Envisioning the Economy of the Future, and the Future of Political Economy

Belt and Road Initiative: a Chinese Marshall Plan?
Bruno De Conti  1@  , Marina Sequetto  2@  , Daniela Prates  3@  
1 : University of Campinas
2 : Faculdades Metropolitanas Unidas
3 : University of Campinas

Nowadays, the most important long-term plan proposed by China is the Belt and Road Initiative, that comprehends projects in many different fields, related to their foreign, but also to their domestic policies. This initiative is quite impressive in its ambition, its diversity, the number of countries and the resources involved. Due to the lack of organized information, there are not yet so many academic researches about it. Nevertheless, all over the world, the media is discussing this strategy and in some debates the Belt and Road Initiative is compared to the Marshall Plan – implemented by the USA after World War II –, since it also involves the provision of funds to many countries in the world.

This paper aims therefore to contribute to the discussions by developing a comparative analysis of the Belt and Road Initiative and the Marshall Plan. Comparisons between so different countries and historical moments require obviously extreme caution. Nevertheless, our hypothesis is that one may find similitudes between the initiatives regarding some of the motivations behind them. 

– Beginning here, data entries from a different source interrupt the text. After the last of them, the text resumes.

Computed values

- BaAg (Cmcm): r2SCAN mean Bader basin volume (Ba) 34.1 Å³, mean Bader basin volume (Ag) 38.8 Å³
- Pt3PdZr4 (Pm, no. 6): r2SCAN mean Bader basin volume (Zr) 13.8 Å³, mean Bader basin volume (Pd) 22.3 Å³, mean Bader basin volume (Pt) 25.1 Å³
- SrV13O18 (P1): r²SCAN+U mean Bader basin volume (Sr) 18.8 Å³, mean Bader basin volume (V) 8.2 Å³, mean Bader basin volume (O) 11.9 Å³
- Al9Pd3Sr2 (C2/c, no. 15): r2SCAN mean Bader basin volume (Sr) 17.4 Å³, mean Bader basin volume (Pd) 31.3 Å³, mean Bader basin volume (Al) 13.7 Å³
- Cu3TiP4O16 (Pm, no. 6): r2SCAN mean Bader basin volume (Cu) 10.1 Å³, mean Bader basin volume (Ti) 7.3 Å³, mean Bader basin volume (P) 2.8 Å³, mean Bader basin volume (O) 15.0 Å³
- LiOsO4 (P2/c): r2SCAN mean Bader basin volume (Li) 3.2 Å³, mean Bader basin volume (Os) 9.6 Å³, mean Bader basin volume (O) 13.1 Å³
- Ta4FeTe4 (Pbam, no. 55): r²SCAN+rVV10 mean Bader basin volume (Fe) 13.1 Å³, mean Bader basin volume (Ta) 15.6 Å³, mean Bader basin volume (Te) 39.7 Å³
- Pu3PaNa3Se8 (R-3m, no. 166): r²SCAN+rVV10 mean Bader basin volume (Na) 9.7 Å³, mean Bader basin volume (Pa) 21.0 Å³, mean Bader basin volume (Pu) 21.7 Å³, mean Bader basin volume (Se) 37.9 Å³
- AlAg3Mg2 (Cmmm, no. 65): r2SCAN mean Bader basin volume (Mg) 6.1 Å³, mean Bader basin volume (Ag) 26.5 Å³, mean Bader basin volume (Al) 12.1 Å³
- CuPt7Ge2 (I4/mmm, no. 139): r2SCAN mean Bader basin volume (Pt) 18.0 Å³, mean Bader basin volume (Cu) 10.3 Å³, mean Bader basin volume (Ge) 10.9 Å³
- Y6SnBi2Te3 (C2/m): r²SCAN+rVV10 mean Bader basin volume (Y) 17.3 Å³, mean Bader basin volume (Sn) 42.6 Å³, mean Bader basin volume (Bi) 43.4 Å³, mean Bader basin volume (Te) 42.2 Å³
- Zn2SnSiP4 (I-4): r2SCAN mean Bader basin volume (Zn) 14.6 Å³, mean Bader basin volume (Sn) 21.3 Å³, mean Bader basin volume (Si) 9.0 Å³, mean Bader basin volume (P) 26.5 Å³
- Ta2Ru5Rh (Pbam): r2SCAN mean Bader basin volume (Ta) 12.2 Å³, mean Bader basin volume (Ru) 15.2 Å³, mean Bader basin volume (Rh) 15.4 Å³
- Cr8NiCu3S16 (R3m, no. 160): r2SCAN mean Bader basin volume (Cu) 13.3 Å³, mean Bader basin volume (Ni) 12.8 Å³, mean Bader basin volume (Cr) 9.4 Å³, mean Bader basin volume (S) 21.7 Å³
- manganotantalite (Ta2MnO6): r²SCAN+U mean Bader basin volume (Mn) 9.8 Å³, mean Bader basin volume (Ta) 9.1 Å³, mean Bader basin volume (O) 12.8 Å³
- Ba2Zn4InAl3 (P-4m2): r2SCAN mean Bader basin volume (Ba) 26.7 Å³, mean Bader basin volume (Zn) 23.3 Å³, mean Bader basin volume (In) 26.4 Å³, mean Bader basin volume (Al) 19.8 Å³
- SrBa5Sb4 (C2/m, no. 12): r²SCAN+rVV10 mean Bader basin volume (Ba) 32.8 Å³, mean Bader basin volume (Sr) 24.7 Å³, mean Bader basin volume (Sb) 61.0 Å³
- SnInAg2S4 (Pmn21, no. 31): r²SCAN+rVV10 mean Bader basin volume (Ag) 22.4 Å³, mean Bader basin volume (In) 19.4 Å³, mean Bader basin volume (Sn) 22.3 Å³, mean Bader basin volume (S) 27.6 Å³
- MoP4 (C2/c, no. 15): r2SCAN mean Bader basin volume (Mo) 14.6 Å³, mean Bader basin volume (P) 16.7 Å³
- Bi4La3Ca (Pm-3m, no. 221): r²SCAN+rVV10 mean Bader basin volume (Ca) 15.9 Å³, mean Bader basin volume (La) 25.2 Å³, mean Bader basin volume (Bi) 48.9 Å³
- ScY3Cs4Te8 (R-3m, no. 166): r²SCAN+rVV10 mean Bader basin volume (Cs) 39.5 Å³, mean Bader basin volume (Y) 16.6 Å³, mean Bader basin volume (Sc) 12.5 Å³, mean Bader basin volume (Te) 48.6 Å³
- AgCu4Nd (F-43m, no. 216): r2SCAN mean Bader basin volume (Nd) 17.7 Å³, mean Bader basin volume (Cu) 13.9 Å³, mean Bader basin volume (Ag) 19.2 Å³
- PbTlPdBa (Cmc21, no. 36): r2SCAN mean Bader basin volume (Ba) 28.8 Å³, mean Bader basin volume (Pd) 23.6 Å³, mean Bader basin volume (Tl) 30.5 Å³, mean Bader basin volume (Pb) 32.0 Å³
- Li2Ge2O5 (Ccc2, no. 37): r2SCAN mean Bader basin volume (Li) 3.0 Å³, mean Bader basin volume (Ge) 8.0 Å³, mean Bader basin volume (O) 18.1 Å³
- AmLiF4 (I41/a, no. 88): r2SCAN mean Bader basin volume (Li) 3.1 Å³, mean Bader basin volume (Am) 16.7 Å³, mean Bader basin volume (F) 14.6 Å³
- AuNiMg2 (P4/mmm, no. 123): r2SCAN mean Bader basin volume (Mg) 5.5 Å³, mean Bader basin volume (Ni) 21.9 Å³, mean Bader basin volume (Au) 29.6 Å³
- Ti4Nb4Ru (Fmmm): r2SCAN mean Bader basin volume (Ti) 12.1 Å³, mean Bader basin volume (Nb) 19.7 Å³, mean Bader basin volume (Ru) 24.9 Å³
- Ir7Y3Si4 (C2/m, no. 12): r2SCAN mean Bader basin volume (Y) 13.1 Å³, mean Bader basin volume (Ir) 20.6 Å³, mean Bader basin volume (Si) 10.8 Å³
- MoNdO4Br (P-1, no. 2): r2SCAN mean Bader basin volume (Nd) 16.9 Å³, mean Bader basin volume (Mo) 11.0 Å³, mean Bader basin volume (O) 16.7 Å³, mean Bader basin volume (Br) 37.6 Å³
- filled skutterudite Pt4BaGe12: r2SCAN mean Bader basin volume (Ba) 23.9 Å³, mean Bader basin volume (Pt) 22.4 Å³, mean Bader basin volume (Ge) 18.1 Å³
- Co4NiAgS8 (F-43m, no. 216): r2SCAN mean Bader basin volume (Ag) 18.9 Å³, mean Bader basin volume (Ni) 13.1 Å³, mean Bader basin volume (Co) 9.2 Å³, mean Bader basin volume (S) 18.6 Å³
- ilmenite-type MgSnO3 (R-3): r2SCAN mean Bader basin volume (Mg) 4.8 Å³, mean Bader basin volume (Sn) 10.1 Å³, mean Bader basin volume (O) 13.8 Å³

Simulation summary

Compound & Space group & Case & Method & Remark & Result & experimental value \\
\hline
Ge5SSe3Te & R3m & +0.5% biaxial strain in the (0001) plane & r2SCAN & - & a 3.966 Å; unit-cell parameter c 52.94 Å; ρ 5.249 g/cm^3; mean nearest-neighbour distance 2.649 Å; shortest center-to-vertex distance in the Te coordination polyhedron 2.763 Å; largest Te–ligand distance in the first coordination shell 3.262 Å & - \\
V$_{3}$Sn & No. 123 & - & r2SCAN+SOC & - & formation energy from the elements -0.06 eV per atom & V3Sn (cubic, Pm-3n): formation enthalpy -66.9 kJ/mol (298 K) \\
CdHg4Se2STe2 & Cm & - & SevenNet-l3i5 (machine-learned potential) & - & Hill-averaged shear modulus G$_{H}$ 12.38 GPa; VRH-averaged elastic modulus E 33.60 GPa; highest phonon frequency at q = 0 for the cell used in the calculation 218.4 1/cm; excess enthalpy over a mechanical mixture of Cm CdHg$_{4}$Se$_{3}$Te$_{2}$ and Cm CdHg$_{4}$S$_{3}$Te$_{2}$ 1.797 meV/atom; VRH Poisson's ratio 0.357; longitudinal wave speed c$_{L}$ in a polycrystal 2.817 km/s & - \\
Mg$_{4}$P$_{2}$O & No. 139 & - & LDA & - & conduction-band effective mass 0.31 m_0 & - \\
Na2LiAg2AuC6 & C2 & - & PET-OMat-S+D3(BJ) (machine-learned potential) & - & formation energy from the elements 0.41 eV per atom & - \\
ordered In$_{1.5}$Al$_{0.5}$Se$_{3}$ & No. 146 & -1.5% biaxial strain in the (0001) plane & r2SCAN+SOC & - & atomic volume 24.0 Å³/atom & - \\
Al3P2As & I-4m2 & +0.5% biaxial strain in the (001) plane & PET-OMat-S (machine-learned potential) & - & E(ε) − E(0) 0.404 meV/atom; mean in-plane normal stress in the tension-positive convention 0.592 GPa & - \\
Ag2AsS3 & Imm2 & -1.5% biaxial strain in the (100) plane & r2SCAN & - & atomic volume 21.9 Å³/atom & - \\
BaBe$_{2}$P$_{2}$ & No. 164 & - & PET-OMat-S (machine-learned potential) & - & elastic stiffness constant C$_{44}$ 42.81 GPa; VRH Poisson's ratio 0.217; longitudinal wave speed c$_{L}$ in a polycrystal 5.720 km/s; transverse wave speed c$_{T}$ in a polycrystalline solid 3.437 km/s; Debye temperature derived from elastic moduli 424.0 K & - \\
NaAuCdS$_{2}$ & No. 156 & - & AM05 & - & theoretical band-gap energy 0.00 eV & - \\
MgInAlTe$_{4}$ & No. 82 & +2% uniaxial strain along [100] & PBEsol & without LO-TO splitting & highest-frequency Γ mode without LO–TO splitting 318 1/cm & - \\
LaHf$_{2}$CoIr & No. 63 & - & PBEsol+DMFT & - & maximum dynamically screened moment of a d shell in the paramagnetic state 0.081 μB; largest instantaneous d-shell moment m$_{inst}$ 1.435 μB; mass enhancement m*/m 1.054 & - \\
Pt3TeSSe4 & No. 8 & - & rVV10 & - & formation energy from the elements -0.35 eV per atom & - \\
CaCrMnP$_{2}$ & No. 119 & +3% biaxial strain in the (100) plane, other dimensions held & PBEsol & - & electronic DOS in a window of about ±0.2 eV centered on the Fermi energy 0.629 states/eV per atom; spin polarisation near the Fermi level -23.70 %; maximum local spin moment 1.650 μB; E(ε) − E(0) 16.93 meV/atom; mean in-plane normal stress in the tension-positive convention 5.514 GPa & - \\
Be2Ge2PBi3 & C2 & - & LDA & - & electronic DOS in a window of about ±0.4 eV centered on the Fermi energy 0.099 states/eV per atom & - \\
Ti$_{3}$Ir$_{2}$Pt & No. 123 & -2.4% biaxial strain in the (001) plane & r2SCAN & - & electronic DOS in a window of about ±0.2 eV centered on the Fermi energy 0.924 states/eV per atom; E(ε) − E(0) 23.02 meV/atom; mean in-plane normal stress in the tension-positive convention -10.13 GPa & - \\
NbN (niobium mononitride) & No. 8 & - & LDA & - & electronic DOS in a window of about ±0.2 eV centered on the Fermi energy 0.378 states/eV per atom; average Fermi velocity 2.701 10⁵ m/s & - \\
CaSc2O4 & Cmcm & - & PET-OMAD-S (machine-learned potential) & - & frequency of the lowest Γ-point optical mode (negative values denote imaginary frequencies) 88.21 1/cm; directionally averaged lattice thermal conductivity κ$_{L}$ at room temperature 9.408 W/(m·K); direction-averaged lattice contribution to the thermal conductivity at room temperature with every element isotopically pure 9.448 W/(m·K) & - \\
La$_{3}$Y$_{3}$Bi$_{3}$TeSe$_{2}$ & No. 8 & - & PET-MAD-S 1.6 (machine-learned potential) & - & atomic volume 31.0 Å³/atom & - \\
W$_{2}$Nb$_{2}$CN$_{3}$ & No. 38 & - & r2SCAN & - & atomic volume 10.6 Å³/atom & - \\
Mn$_{2}$IrIn & No. 216 & - & HSE06 & not the ground state & net magnetic moment μ 2.11 μ_B/atom & - \\
BaZn$_{2}$Sn$_{3}$ & No. 191 & - & optB88-vdW & - & atomic volume 28.0 Å³/atom & - \\
TaRu3Al2 & P4/mmm & - & r2SCAN & - & atomic volume 14.2 Å³/atom & - \\
LiBaIrH6 & No. 216 & - & PET-MAD-S 1.6 (machine-learned potential) & without LO-TO splitting & highest-frequency Γ mode without LO–TO splitting 2017 1/cm & - \\
NbPd$_{4}$ & No. 87 & -1% biaxial strain in the (001) plane & LAK & - & electronic DOS in a window of about ±0.2 eV centered on the Fermi energy 0.683 states/eV per atom & - \\
B3N2P & C222 & - & PET-MAD-S 1.6 (machine-learned potential) & - & Debye temperature derived from elastic moduli 1413 K & - \\
Mg$_{2}$GaSn & No. 139 & - & HSE06 & - & theoretical band-gap energy 0.00 eV & - \\
BaCa$_{2}$P$_{2}$ & No. 164 & - & r2SCAN & - & Hill-averaged shear modulus G$_{H}$ 24.48 GPa; VRH-averaged elastic modulus E 61.58 GPa; elastic stiffness constant C$_{11}$ 75.38 GPa; elastic stiffness constant C$_{12}$ 33.20 GPa; elastic stiffness constant C$_{13}$ 27.58 GPa & - \\
Zr$_{4}$PtCu & No. 65 & - & WC & - & electronic DOS in a window of about ±0.2 eV centered on the Fermi energy 0.748 states/eV per atom & - \\
K$_{4}$OCl$_{2}$ & No. 139 & - & LDA & - & conduction-band effective mass 0.42 m_0 & - \\
Na$_{4}$H$_{3}$F & No. 139 & - & PBEsol & - & B$_{0}$ 29 GPa & - \\
ordered BaZn$_{0.75}$Hg$_{0.25}$As & No. 1 & on the lattice of Ca4Zn3HgAs4 & SOGGA11 & - & theoretical direct gap E$_{g}$,dir 0.583 eV & - \\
First-principles data

Within DFT-LDA, the (11-20) facet of ordered In0.5Ga0.5Sb (P3m1) (8.9 Å film) (remark: doubtful: it includes the strain energy of another functional's geometry) is found to have a γ_surf of 0.5 J/m^2.

Within SevenNet-l3i5 (machine-learned potential), the (001) surface of rock-salt NbC (Fm-3m) (8.9 Å film) is found to have a γ_surf of 1.5 J/m^2. When NbC (Fm-3m) is measured, the mean surface energy is 2.35 J/m².

The (11-20) facet of Cd2BaP2 (P-3m1) (4.5 Å film) was studied in DFT (PBEsol) (remark: doubtful: it includes the strain energy of another functional's geometry), where its γ_surf equals 0.6 J/m^2.

Within PET-OMat-S (machine-learned potential), the (100) surface of CaN2 (I4/mmm) (5.3 Å film) is found to have a γ_surf of 0.5 J/m^2.

Within MACE-MPA-0 (machine-learned potential), the (100) surface of ZrTi3O8 (Cmmm) (9.9 Å film) is found to have a γ_surf of 0.6 J/m^2.

Within DFT (PBEsol), the (111) facet of purple plague (Al2Au) (13.9 Å film) is found to have a γ_surf of 1.2 J/m^2.

The (111) facet of L12 Co3Nb (8.3 Å film) was studied in vdW-DF-cx (remark: doubtful: it includes the strain energy of another functional's geometry), where its γ_surf equals 3.3 J/m^2.

The (110) facet of L10 FePt (P4/mmm) (3.8 Å film) was studied in MEAM (force field), where its γ_surf equals 2.7 J/m^2.

The (100) facet of ZnHg3MgTe5 (Imm2) (6.8 Å film) was studied in DFT (r2SCAN) (remark: doubtful: it includes the strain energy of another functional's geometry), where its γ_surf equals 0.2 J/m^2.

The (110) facet of rock-salt MgO (9.0 Å film) was studied in LAK (remark: doubtful: it includes the strain energy of another functional's geometry), where its γ_surf equals 2.4 J/m^2. Measurements on MgO (Fm-3m) find a mean surface energy of 1.2 J/m² (approximate experimental value).

Within DFT (r2SCAN), the (110) facet of YScN2 (P4/mmm) (11.7 Å film) (remark: doubtful: it includes the strain energy of another functional's geometry) is found to have a γ_surf of 1.0 J/m^2.

The (010) facet of β-LiAsSe2 (10.8 Å film) was studied in r²SCAN+D3(BJ) (remark: doubtful: it includes the strain energy of another functional's geometry), where its γ_surf equals 0.3 J/m^2.

The (010) facet of Si2GeN4 (P21/m) (4.4 Å film) was studied in revPBE (remark: doubtful: it includes the strain energy of another functional's geometry), where its γ_surf equals 2.3 J/m^2.

The (10-10) facet of GaInO3 II (8.6 Å film) was studied in DFT (PBEsol), where its γ_surf equals 1.1 J/m^2.

Within LAK, the (001) surface of rock-salt BaO (Fm-3m) (16.8 Å film) (remark: doubtful: it includes the strain energy of another functional's geometry) is found to have a γ_surf of 0.4 J/m^2.

The (10-11) facet of beta-quartz BeF2 (10.0 Å film) was studied in DFT (r2SCAN), where its γ_surf equals 0.7 J/m^2.

The (100) facet of ZnMg5O6 (C2/m) (19.2 Å film) was studied in DFT (PBE), where its γ_surf equals 0.9 J/m^2.

The (001) surface of Ni3Al4 (C2/m) (13.7 Å film) was studied in DFT (r2SCAN) (remark: doubtful: it includes the strain energy of another functional's geometry), where its γ_surf equals 1.5 J/m^2.

The (100) surface of alpha-MgH2 (P42/mnm) (15.6 Å film) was studied in SevenNet-l3i5 (machine-learned potential), where its γ_surf equals 0.5 J/m^2.

The (11-20) facet of Cd2AsBr (P3m1) (6.7 Å film) was studied in PET-MAD-S 1.6 (machine-learned potential), where its γ_surf equals 0.3 J/m^2.

The (110) facet of ordered Hf0.25Ti0.75 (P4/mmm) (6.4 Å film) was studied in DFT-LDA (remark: doubtful: it includes the strain energy of another functional's geometry), where its γ_surf equals 1.9 J/m^2.

Within optB88-vdW, the (100) facet of Cd2SnF6 (I4/mmm) (5.9 Å film) (remark: doubtful: it includes the strain energy of another functional's geometry) is found to have a γ_surf of 0.6 J/m^2.

The (100) facet of GeSi2C2Sn (I-4m2) (6.9 Å film) was studied in DFT (PBEsol), where its γ_surf equals 1.3 J/m^2.

The (11-20) facet of AlAg (P-6m2) (8.8 Å film) was studied in PET-MAD-S 1.6 (machine-learned potential), where its γ_surf equals 1.0 J/m^2.

Within DFT (PBEsol), the (001) facet of TaAs2 (C2/m) (13.5 Å film) is found to have a γ_surf of 2.1 J/m^2.

Within DFT (PBE), the (010) facet of GeSc2SeTe3 (Imm2) (8.7 Å film) (remark: doubtful: it includes the strain energy of another functional's geometry) is found to have a γ_surf of 0.3 J/m^2.

The (010) facet of In2Al2BP5 (Cm) (3.8 Å film) was studied in DFT (PBE), where its γ_surf equals 0.5 J/m^2.

The (100) facet of ZrCo2Si2 (I4/mmm) (5.6 Å film) was studied in DFT (PBEsol), where its γ_surf equals 2.9 J/m^2.

The (111) surface of L12 TaCo3 (Pm-3m) (6.2 Å film) was studied in DFT (PBEsol), where its γ_surf equals 3.1 J/m^2.

Within PET-OMat-S (machine-learned potential), the (001) surface of FeB (Cmcm) (7.4 Å film) is found to have a γ_surf of 3.0 J/m^2.

Within DFT (PBEsol), the (010) surface of SiO2 (Cc) (13.1 Å film) is found to have a γ_surf of 1.9 J/m^2. As measured, SiO2 (amorphous, fused silica) has a mean surface energy of 0.3 J/m² (approximate, solid-vapour).

Within revTPSS, the (111) surface of vacancy-ordered double perovskite Cs2SnCl6 (Fm-3m) (12.4 Å film) (remark: doubtful: it includes the strain energy of another functional's geometry) is found to have a γ_surf of 0.0 J/m^2.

The paper shows that the main differences between the plans regard the countries involved, the degree of acceptability and the diversity of projects covered by the initiative. The main similarities are the will of fostering the international trade, the necessity of the proponent countries to stimulate their own national economies, the effort to conjugate public resources with a stimulus for the private agents to get also involved in the initiative, the consequent (intentional or not) reduction in the importance of the multilateral institutions' loans (e.g. IMF and WB) and the effort to facilitate the internationalization of their domestic currencies (US dollar and Chinese RMB). 

In conclusion, the paper argues that behind the rhetoric of the international benefits deriving from the plans, they aim also to deal with national economic and geopolitical wills of the proponent countries. More than that – and here we come to the most important similarity, that explains all others –, the plans respond to a historical necessity inherent to all powerful market economies, that is, extroversion. The Chinese economic system is facing now what the US economy faced in the 1940-50s: a necessity to increase its connection to the globe. This is not related to cultural aspects, political traditions or whatever. The main engine of this process is the historical necessity of capital to search for valorization in an unlimited way. It leads any country to a quest for low cost suppliers, markets for its products, places to stablish companies and to use their technology, agents willing to take credit, and so forth. The transition to a market economy that is going on in China since 1978 reached a point in which this extroversion is necessary. After all, a market economy is extroversive by definition. The national economy's necessity for extroversion is therefore a key-element to understand the Marshall Plan, the Belt and Road Initiative and its similarities.